Work request:
Among the lines below, take the one holding "k-point 2.40 eV |", the one holding "SOC) 2.88 eV |", and all lines between them. Set them down exactly.
———
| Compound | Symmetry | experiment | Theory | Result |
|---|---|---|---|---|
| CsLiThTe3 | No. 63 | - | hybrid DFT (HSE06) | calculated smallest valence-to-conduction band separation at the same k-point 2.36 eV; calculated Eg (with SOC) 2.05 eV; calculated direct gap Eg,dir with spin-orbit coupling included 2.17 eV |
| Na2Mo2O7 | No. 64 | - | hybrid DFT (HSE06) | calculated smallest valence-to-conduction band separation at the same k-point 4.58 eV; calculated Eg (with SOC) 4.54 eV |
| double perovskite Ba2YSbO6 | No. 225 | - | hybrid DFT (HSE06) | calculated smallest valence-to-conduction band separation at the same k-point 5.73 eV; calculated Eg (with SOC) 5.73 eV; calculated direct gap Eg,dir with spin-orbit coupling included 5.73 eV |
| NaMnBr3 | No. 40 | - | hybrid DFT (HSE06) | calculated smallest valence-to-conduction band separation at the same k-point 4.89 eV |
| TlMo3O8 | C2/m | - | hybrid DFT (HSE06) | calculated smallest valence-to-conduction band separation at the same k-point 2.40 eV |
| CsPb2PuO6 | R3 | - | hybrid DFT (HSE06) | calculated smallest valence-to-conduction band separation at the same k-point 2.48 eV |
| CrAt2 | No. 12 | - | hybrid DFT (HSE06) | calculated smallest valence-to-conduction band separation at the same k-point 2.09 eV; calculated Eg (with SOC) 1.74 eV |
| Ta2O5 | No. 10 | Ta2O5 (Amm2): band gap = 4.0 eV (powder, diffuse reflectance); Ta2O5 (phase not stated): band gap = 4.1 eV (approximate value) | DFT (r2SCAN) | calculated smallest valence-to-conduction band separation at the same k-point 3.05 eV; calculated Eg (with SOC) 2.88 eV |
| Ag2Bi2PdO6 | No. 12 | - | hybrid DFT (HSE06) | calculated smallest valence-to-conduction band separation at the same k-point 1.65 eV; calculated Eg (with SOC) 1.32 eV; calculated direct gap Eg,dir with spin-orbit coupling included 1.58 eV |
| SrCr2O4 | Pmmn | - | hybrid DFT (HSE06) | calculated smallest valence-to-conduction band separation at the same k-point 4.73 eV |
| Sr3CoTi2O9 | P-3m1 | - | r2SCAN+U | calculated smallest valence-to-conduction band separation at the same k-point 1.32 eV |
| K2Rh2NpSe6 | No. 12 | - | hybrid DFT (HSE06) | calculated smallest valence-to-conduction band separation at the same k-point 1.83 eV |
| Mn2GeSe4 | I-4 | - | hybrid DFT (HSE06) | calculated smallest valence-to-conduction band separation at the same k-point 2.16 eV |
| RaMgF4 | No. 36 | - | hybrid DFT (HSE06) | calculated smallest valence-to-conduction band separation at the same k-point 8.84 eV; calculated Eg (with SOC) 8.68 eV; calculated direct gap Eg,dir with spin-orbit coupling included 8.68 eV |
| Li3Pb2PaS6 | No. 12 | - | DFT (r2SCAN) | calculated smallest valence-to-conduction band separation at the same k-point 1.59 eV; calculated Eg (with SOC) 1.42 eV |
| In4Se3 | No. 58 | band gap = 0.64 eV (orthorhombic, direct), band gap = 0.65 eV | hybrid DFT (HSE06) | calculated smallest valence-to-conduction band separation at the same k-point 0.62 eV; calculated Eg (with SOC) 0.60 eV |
———
Written answer:
| TlMo3O8 | C2/m | - | hybrid DFT (HSE06) | calculated smallest valence-to-conduction band separation at the same k-point 2.40 eV |
| CsPb2PuO6 | R3 | - | hybrid DFT (HSE06) | calculated smallest valence-to-conduction band separation at the same k-point 2.48 eV |
| CrAt2 | No. 12 | - | hybrid DFT (HSE06) | calculated smallest valence-to-conduction band separation at the same k-point 2.09 eV; calculated Eg (with SOC) 1.74 eV |
| Ta2O5 | No. 10 | Ta2O5 (Amm2): band gap = 4.0 eV (powder, diffuse reflectance); Ta2O5 (phase not stated): band gap = 4.1 eV (approximate value) | DFT (r2SCAN) | calculated smallest valence-to-conduction band separation at the same k-point 3.05 eV; calculated Eg (with SOC) 2.88 eV |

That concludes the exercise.